Each line of the records below that holds "nearest" should be returned.

::::::

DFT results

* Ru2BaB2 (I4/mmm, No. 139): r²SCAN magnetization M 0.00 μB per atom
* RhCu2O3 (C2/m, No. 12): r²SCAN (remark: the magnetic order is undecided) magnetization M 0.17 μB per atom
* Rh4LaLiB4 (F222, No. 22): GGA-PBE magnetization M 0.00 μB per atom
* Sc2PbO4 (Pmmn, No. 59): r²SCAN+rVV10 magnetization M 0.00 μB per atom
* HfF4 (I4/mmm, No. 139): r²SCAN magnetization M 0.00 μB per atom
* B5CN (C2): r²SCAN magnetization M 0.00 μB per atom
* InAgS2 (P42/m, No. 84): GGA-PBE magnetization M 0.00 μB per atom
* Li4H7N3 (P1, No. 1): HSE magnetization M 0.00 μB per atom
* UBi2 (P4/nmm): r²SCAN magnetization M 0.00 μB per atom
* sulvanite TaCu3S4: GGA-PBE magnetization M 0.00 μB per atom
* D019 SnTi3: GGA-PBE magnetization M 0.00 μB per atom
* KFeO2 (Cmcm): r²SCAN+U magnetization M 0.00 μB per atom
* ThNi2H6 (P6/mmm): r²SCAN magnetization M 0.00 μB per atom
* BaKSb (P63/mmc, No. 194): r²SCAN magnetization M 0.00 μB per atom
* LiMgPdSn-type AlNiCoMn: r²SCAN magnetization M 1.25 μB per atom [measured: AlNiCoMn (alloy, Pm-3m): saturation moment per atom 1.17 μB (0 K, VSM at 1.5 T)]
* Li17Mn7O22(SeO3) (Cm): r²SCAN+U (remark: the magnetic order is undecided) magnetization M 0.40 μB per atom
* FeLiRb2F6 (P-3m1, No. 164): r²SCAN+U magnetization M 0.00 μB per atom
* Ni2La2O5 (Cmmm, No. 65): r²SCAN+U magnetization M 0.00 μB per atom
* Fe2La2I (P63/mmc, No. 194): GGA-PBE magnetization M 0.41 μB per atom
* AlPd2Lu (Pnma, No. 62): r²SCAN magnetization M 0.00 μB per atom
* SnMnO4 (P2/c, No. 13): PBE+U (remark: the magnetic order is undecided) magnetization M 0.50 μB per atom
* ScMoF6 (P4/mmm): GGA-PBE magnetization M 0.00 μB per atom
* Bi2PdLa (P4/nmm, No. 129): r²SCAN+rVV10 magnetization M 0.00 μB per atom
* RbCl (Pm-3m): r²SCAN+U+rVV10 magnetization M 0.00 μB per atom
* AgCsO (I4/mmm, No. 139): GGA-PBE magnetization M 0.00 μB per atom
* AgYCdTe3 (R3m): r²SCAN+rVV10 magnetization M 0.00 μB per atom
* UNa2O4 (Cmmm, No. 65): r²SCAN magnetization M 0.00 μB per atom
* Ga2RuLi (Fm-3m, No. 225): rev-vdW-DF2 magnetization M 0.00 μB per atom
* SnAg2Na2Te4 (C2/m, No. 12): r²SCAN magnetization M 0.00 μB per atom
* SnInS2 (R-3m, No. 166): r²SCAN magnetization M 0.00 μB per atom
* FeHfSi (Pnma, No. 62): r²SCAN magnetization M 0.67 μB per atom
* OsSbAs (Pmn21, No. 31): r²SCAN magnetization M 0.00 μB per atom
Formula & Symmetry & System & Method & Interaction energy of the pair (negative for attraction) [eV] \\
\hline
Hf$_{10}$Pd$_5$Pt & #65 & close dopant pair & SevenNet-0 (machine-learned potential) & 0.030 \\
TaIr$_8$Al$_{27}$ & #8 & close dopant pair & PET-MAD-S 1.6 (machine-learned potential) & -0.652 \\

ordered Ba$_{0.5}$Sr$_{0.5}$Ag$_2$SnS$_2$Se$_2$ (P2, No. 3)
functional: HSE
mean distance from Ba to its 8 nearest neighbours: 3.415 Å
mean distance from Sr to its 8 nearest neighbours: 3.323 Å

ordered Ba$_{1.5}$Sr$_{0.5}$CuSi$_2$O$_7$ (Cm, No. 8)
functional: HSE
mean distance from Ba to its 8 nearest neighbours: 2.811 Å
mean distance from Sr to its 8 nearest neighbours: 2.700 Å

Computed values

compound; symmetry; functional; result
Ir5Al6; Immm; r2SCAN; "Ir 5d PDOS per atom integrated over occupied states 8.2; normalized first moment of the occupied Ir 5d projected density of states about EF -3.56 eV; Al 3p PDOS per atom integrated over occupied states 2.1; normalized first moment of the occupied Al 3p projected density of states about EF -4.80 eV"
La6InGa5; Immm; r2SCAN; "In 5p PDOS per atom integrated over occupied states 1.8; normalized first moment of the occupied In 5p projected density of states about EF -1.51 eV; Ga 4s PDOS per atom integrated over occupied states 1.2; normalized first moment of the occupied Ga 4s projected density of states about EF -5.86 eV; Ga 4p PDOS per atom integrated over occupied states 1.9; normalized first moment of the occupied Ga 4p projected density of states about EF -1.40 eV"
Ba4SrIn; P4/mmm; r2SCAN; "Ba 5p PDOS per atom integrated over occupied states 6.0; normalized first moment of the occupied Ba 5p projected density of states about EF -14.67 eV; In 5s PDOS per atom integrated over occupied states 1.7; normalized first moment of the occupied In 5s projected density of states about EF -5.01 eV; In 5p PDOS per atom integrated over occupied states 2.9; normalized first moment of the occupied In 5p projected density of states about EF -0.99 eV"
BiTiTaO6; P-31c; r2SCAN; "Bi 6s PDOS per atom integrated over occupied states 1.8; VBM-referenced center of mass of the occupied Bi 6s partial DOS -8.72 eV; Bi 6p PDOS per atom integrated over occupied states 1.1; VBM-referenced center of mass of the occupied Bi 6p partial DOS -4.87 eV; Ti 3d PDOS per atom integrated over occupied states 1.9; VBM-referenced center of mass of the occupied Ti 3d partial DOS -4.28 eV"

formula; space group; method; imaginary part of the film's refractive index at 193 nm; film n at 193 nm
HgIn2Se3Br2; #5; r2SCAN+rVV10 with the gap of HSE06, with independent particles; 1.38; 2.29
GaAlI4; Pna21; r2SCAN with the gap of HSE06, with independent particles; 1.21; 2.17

::::::

§ Exercise output
mean distance from Ba to its 8 nearest neighbours: 3.415 Å
mean distance from Sr to its 8 nearest neighbours: 3.323 Å
mean distance from Ba to its 8 nearest neighbours: 2.811 Å
mean distance from Sr to its 8 nearest neighbours: 2.700 Å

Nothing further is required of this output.